Except… they don’t. The wedding itself is a standout highlight, but for the other hour and a half of runtime, for every situation that promises a goldmine of situational comedy, Anh instead delivers a slop of flat, interpersonal drama. Our couples, Angela and Lee, and Chris and Min, are constantly arguing, upset, and hurting each other. The film seems to assume that the audience will care about these characters by default and doesn’t do any work to spend time convincing an audience of their compatibility. By Angela and Lee’s third argument on the same subject, I started to believe that these two couples would be better off without each other. Marie-Tran and Gladstone, who are trying their damndest to deliver compelling performances, have both abandoned any sense of comedy and are instead playing their characters in a completely dramatic fashion. Both are enjoyable to watch, but I didn’t buy a real sense of chemistry between the two of them. Chris is extremely apathetic, doing and believing in almost nothing for the majority of the runtime - and when even Bowen Yang’s charisma isn’t enough to save a character, there’s a real problem in your writing. 
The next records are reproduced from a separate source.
DFT-r2SCAN predicts that the Sc3RuC4 (100) surface (space group Immm) (6.6 Å film) has a density of states within about 0.2 eV of the Fermi energy of 0.649 states/eV per atom.

DFT-PBE predicts that the ordered Sc0.5Al0.5N (10-10) surface (space group R-3m) (5.3 Å film) has a surface energy σ of 2.76 J/m^2.

Experimentally, Fe3Ge (P63/mmc) has a = 5.174, c = 4.222 Å (DO19 (Ni3Sn type), powder, X-ray diffraction). DFT (LDA) predicts that Fe3Ge (space group P63/mmc) has a lattice constant a of 4.955 angstrom, a lattice constant c of 4.037 angstrom, a density of 9.292 g/cm³, an average distance from each atom to its closest neighbor of 2.453 angstrom and a shortest nearest-neighbor distance of 2.445 angstrom.

MACE-MPA-0+D3(BJ) (machine-learned potential) gives In3Al3Sb4As2 (space group Cm) a ΔHf of -0.11 eV atom⁻¹.

rev-vdW-DF2 gives a sheet of MgPbO2 (space group P4mm) (2 layers) a cleavage energy Ecl of 0.20 J/m^2.

SevenNet-l3i5+D3(BJ) (machine-learned potential) predicts that a two-dimensional structure of 1T-SnSe2 (space group P-3m1) (4 layers) has a cleavage energy Ecl of 0.34 J/m^2.

PBE+D3(BJ) gives a sheet of BiInSe3 (space group P21/m) (1 layer) a cleavage energy Ecl of 0.38 J/m^2.

DFT (LDA) gives Zn6GaAl3O12 (space group Cm) a calculated VBM–CBM gap of 1.42 eV.

DFT-r2SCAN gives Ta2WMo3C3N3 (space group P31m) a density of states within about 0.4 eV of the Fermi energy of 0.239 states/eV per atom.

DFT-HSE06 predicts that In_Sn (site 1 of 2) in MgZnSn4O10 (space group Amm2) (1 in 12) has a calculated largest gap near EF of 2.111 eV, a calculated E_LUMO − E_HOMO of 0.134 eV and a maximum spin magnetic moment on a single atom of 0.305 μ_B.

Experiment gives CdSnAs2 (I-42d) a formation enthalpy of -60.7 kJ/mol. PET-OMAD-S (machine-learned potential) gives CdSnAs2 (space group R-3m) a ΔHf of -0.02 eV atom⁻¹.

DFT-PBEsol predicts that Sr2HfTiO6 (space group Amm2) has a lattice constant a of 7.916 angstrom, a unit-cell edge length b of 5.702 angstrom, a lattice constant c of 5.757 angstrom, a density of 6.360 g/cm³, an average distance from each atom to its closest neighbor of 2.062 angstrom and an average distance d_avg from Hf to the 6 nearest atoms of 2.041 angstrom.

DFT (LDA) gives the antifluorite K2PtCl6 (111) surface (17.3 Å film) a surface energy σ of 0.20 J/m^2.

SevenNet-0 (machine-learned potential) gives HfTa4NbN6 (space group Cm) a bulk elastic modulus of 315 GPa.

WC gives the MgHg2Te3 (100) surface (space group I-4m2) (9.2 Å film) (remark: doubtful: it includes the strain energy of another functional's geometry) a surface energy σ of 0.27 J/m^2.

DFT-r2SCAN predicts that PtCu2 (space group I4/mmm) has a density of states within about 0.2 eV of the Fermi energy of 0.343 states/eV per atom and an avg. Fermi velocity vF of 8.591 10⁵ m/s.

DFT-r2SCAN predicts that the Fe2O3 (10-11) surface (space group R-3c) (5.8 Å film) has a density of states within about 0.2 eV of the Fermi energy of 0.362 states/eV per atom, a spin polarization near the Fermi level of 24.52 % and a maximum spin magnetic moment on a single atom of 3.194 μ_B.

PBE0@PBE predicts that the (010) surface of Mg2SnO4 (space group Pbam) (4.9 Å film) has a calculated Eg^dir of 5.661 eV.

DFT-r2SCAN gives the (11-20) surface of CoNi (space group P-6m2) (6.1 Å film) a calculated VBM–CBM gap of 0.00 eV.

DFT-HSE06 predicts that ZrS2 (space group Pca21) has a calculated Eg^dir of 2.020 eV.

WC predicts that the fcc Rh (111) surface (6.6 Å film) (remark: doubtful: it includes the strain energy of another functional's geometry) has a surface energy σ of 2.38 J/m^2.

DFT-PBEsol gives the Li2TaSbO6 (11-20) surface (space group R-3) (7.8 Å film) a surface energy σ of 1.52 J/m^2.

PBE0@PBE predicts that a two-dimensional structure of Sb2Se2Te (space group R3m) (2 layers) has a calculated Eg^dir of 1.112 eV.

In the lab, bulk Sc2O3 (cubic, Ia-3) shows a band gap of 6.0 eV. DFT-PBE predicts that the Sc2O3 (0001) surface (space group R-3c) (7.1 Å film) has a calculated Eg^dir of 5.016 eV.

DFT-PBE gives NaBiSSe (space group Pmn21) a lattice constant a of 4.307 angstrom, a unit-cell edge length b of 12.03 angstrom, a lattice constant c of 3.900 angstrom, a density of 5.637 g/cm³, an average distance from each atom to its closest neighbor of 2.862 angstrom and a shortest nearest-neighbor distance of 2.781 angstrom.

As measured, Nb (Im-3m) has a mean surface energy of 2.1 J/m² (high temperature, printed temperature unit doubtful). DFT (LDA) predicts that the bcc Nb (110) surface (9.2 Å film) has a surface energy σ of 2.41 J/m^2.

DFT (LDA) predicts that the c-BAs (110) surface (20.4 Å film) (remark: doubtful: it includes the strain energy of another functional's geometry) has a surface energy σ of 1.83 J/m^2.

optB88-vdW predicts that Ta (space group Im-3m) has a density of states within about 0.4 eV of the Fermi energy of 1.317 states/eV per atom.

PET-OMat-S (machine-learned potential) predicts that ThIrCd (space group P-62m) has an atomic volume of 22.7 Å³/atom.

DFT-PBE predicts that S_C in Hf2CSn MAX phase (space group P63/mmc) (1 in 8) (remark: doubtful) has a density of states within about 0.4 eV of the Fermi energy of 0.322 states/eV per atom.

vdW-DF-cx gives TaMoS3Se (space group P3m1) (remark: doubtful) a density of states within about 0.4 eV of the Fermi energy of 0.344 states/eV per atom.

DFT-PBE gives the (11-20) surface of TeO3 (space group R-3c) (5.1 Å film) an electron affinity of 7.84 eV.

Simulation summary

We ran DFT-LDA on Mn₂Sn₂Y (space group I4/mmm) (remark: not the ground state) and found that its total magnetic moment per atom is 1.29 Bohr magnetons per atom.
When silver bismuth ditelluride (AgBiTe₂) (space group I4̄2d) is calculated with PET-OMat-S (machine-learned potential), the lowest zone-center optical phonon frequency (negative if imaginary) is 21.51 cm-1.
When a free-standing 2D crystal of GaInSSe is calculated with r2SCAN meta-GGA, the electron effective mass m* is 0.31 m₀.
We ran DFT (PBEsol) on CsLi₃S₂ (space group P4̄m2) and found that its hole eff. mass (directional harmonic avg.) is 1.205 m₀.
When C₁₆H₆N₄O₄ (space group P2₁) (at 1.5 gigapascals) is calculated with rVV10 (remark: without LO-TO splitting), the maximum zone-center phonon frequency (no LO-TO splitting) is 3224 cm-1.
We ran MACE-MPA-0 (machine-learned potential) on platinic oxide (PtO₂) (space group Pa3̄) (ε_biax = +2.4% in the (111) plane) and found that its strain energy per atom is 13.60 meV per atom and its mean in-plane stress σ_∥ (positive = tensile) is 8.437 GPa.
When BaCa2Sn4 (space group Immm) is calculated with r2SCAN meta-GGA, the density of states N(E) averaged over approximately E_F ± 0.2 eV is 0.405 states/eV per atom, the arithmetic mean of the Voigt and Reuss shear moduli is 20.10 GPa, the VRH Young's modulus is 51.06 GPa, the VRH Poisson's ratio is 0.270, the isotropic aggregate V_P is 3.572 km s⁻¹ and the transverse elastic wave velocity in the polycrystal is 2.005 km s⁻¹.
We ran DFT (PBEsol) on Cd₅Pb₃S₇Te (space group Cm) and found that its electron effective mass m* is 0.44 m₀.
We ran DFT (PBEsol) on BaEuCu2Se2F2 (space group P4mm) (+2% biaxial strain in the (001) plane, other dimensions held) and found that its total magnetic moment per atom is 0.87 Bohr magnetons per atom.
When Nb4W (space group I4/m) is calculated with TM, the density of states N(E) averaged over approximately E_F ± 0.2 eV is 1.185 states/eV per atom.
We ran r²SCAN0 on HgK₂Se₂ (space group C2/m) and found that its calculated direct gap E_g,dir is 3.567 eV.
We ran AM05 on Ag₂Pd₃ (space group P4/mmm) (ε_biax = +2% in the (001) plane) (remark: doubtful) and found that its density of states N(E) averaged over approximately E_F ± 0.2 eV is 0.895 states/eV per atom.
We ran DFT-LDA on Os₃Pd₄ (space group C2/m) and found that its density of states N(E) averaged over approximately E_F ± 0.2 eV is 1.029 states/eV per atom.
We ran MACE-MPA-0 (machine-learned potential) on Pb2CdBr6 (space group P-31m) (remark: doubtful: it includes the strain energy of another functional's geometry) and found that its E_form is -1.06 eV per atom.
We ran MS-PBEl on Ag₃Zn (space group Pm3̄m) and found that its density of states N(E) averaged over approximately E_F ± 0.2 eV is 0.264 states/eV per atom and its average Fermi velocity is 12.01 10⁵ m/s.
We ran DFT (PBEsol) on AlCo₂Cu₄ (space group R3m) and found that its D_calc is 8.259 g/cm3, its avg. NN distance r_NN is 2.481 Å, its a-axis length is 2.555 Å, its unit cell dimension c is 42.56 Å and its mean Co-site bond distance (CN = 12) is 2.503 Å.
We ran HSE06 hybrid DFT on O₅Sr₂Y₂ (space group P4/mmm) and found that its calculated direct gap E_g,dir is 3.901 eV.
When CuIn₂Ni₂Sn (space group P6̄m2) is calculated with HSE06 hybrid DFT, the E_form is 0.35 eV per atom.
When F₆GeLiRb (space group P312) is calculated with PBEsol+D3, the E_form is -2.97 eV per atom.
When Sr2NiWO6 (space group I4/m) (-2% uniaxial strain along [001]) is calculated with r2SCAN meta-GGA, the a-axis length is 5.592 Å, the unit cell dimension c is 7.801 Å, the D_calc is 6.995 g/cm3, the avg. NN distance r_NN is 2.065 Å, the shortest bond length from O to its first coordination sphere is 1.907 Å and the longest center-to-vertex distance in the O coordination polyhedron is 2.056 Å. Experimentally, Sr2NiWO6 (tetragonal double perovskite, I4/m) has a density of 6.97 g/cm³ (powder, nanostructure, 292 K, X-ray density, nanocrystalline, 49 nm crystallites, XRD Rietveld refinement). Experimentally, unstrained Sr2NiWO6 (I4/m) has a = 5.541, c = 7.926 Å (1.5 K, neutron powder diffraction).
We ran MACE-MPA-0 (machine-learned potential) on Co₄NiRh (space group P3m1) and found that its average volume per atom is 11.7 A^3/atom.
When Ga₅H₉ (space group I4mm) is calculated with HSE06+D3, the calculated bandgap is 3.39 eV.
When BaBi₂Zn₂ (space group P3̄m1) is calculated with BEEF-vdW, the lowest zone-center optical phonon frequency (negative if imaginary) is 22.82 cm-1.
When Al₅GeRu₄ (space group Cmmm) is calculated with rMS-RPBEl, the E_form is -0.65 eV per atom.
We ran DFT (PBEsol) on Al8PAs5Sb2 (space group R3m) (-0.5% biaxial strain in the (11-20) plane) and found that its strain energy per atom is 0.554 meV per atom and its mean in-plane stress σ_∥ (positive = tensile) is -0.698 GPa.
We ran PBEsol+DMFT on TiCoGe (space group P-62m) (at 10 GPa) and found that its maximum dynamically screened moment of a d shell in the paramagnetic state is 0.248 μ_B, its largest instantaneous d-shell magnetic moment is 1.613 μ_B and its mass enhancement m*/m is 1.371.
We ran SevenNet-l3i5 (machine-learned potential) on Fe3NiSi4 (space group R3) (at 7.5 GPa) and found that its average volume per atom is 10.7 A^3/atom.
We ran r²SCAN+rVV10 on Se₂SnTe₂Zr (space group P2/m) and found that its average volume per atom is 29.7 A^3/atom.
When Al₅PdY (space group P4/mmm) (-0.5% axial strain in the [100] direction) is calculated with r²SCAN+D3(BJ)-ATM, the average volume per atom is 17.9 A^3/atom.
When ditellurium iodide (Te₂I) (space group C2/m) is calculated with r²SCAN+D3(BJ) (remark: without LO-TO splitting), the maximum zone-center phonon frequency (no LO-TO splitting) is 178 cm-1.
We ran MACE-MPA-0 (machine-learned potential) on GeSnTe₄ (space group P4̄2c) and found that its average volume per atom is 37.1 A^3/atom.
When AlAs₃In₅N₃ (space group P3m1) is calculated with PET-OMAD-S (machine-learned potential), the c44 is 20.33 GPa, the VRH Poisson's ratio is 0.349, the hardness (Vickers, empirical estimate) is 4.031 GPa, the isotropic aggregate V_P is 4.421 km s⁻¹, the transverse elastic wave velocity in the polycrystal is 2.131 km s⁻¹ and the θ_D^el is 260.9 K.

The dialogue is extremely clunky. Character’s do unsubtle exposition dumps and say what they are thinking or feeling at any moment. Min’s grandmother (Youn Yuh-jung) blatantly says “It was hard after your parents died”, a line so unrealistic that it almost made me laugh. There's some particularly confusing editing choices; multiple scenes in the film feel like they could be ditched altogether, and it would make absolutely no impact. The standout performances come fromHan Gi-chan and Joan Chen, who seem like the only actors who paid any mind to the fact that this film is marketed as a comedy. Lily Gladstone is criminally underused here, but when she’s onscreen she shines (as always). There are a few funny jokes and the ending is very sweet, but unfortunately they can’t save this banquet from feeling like a slog.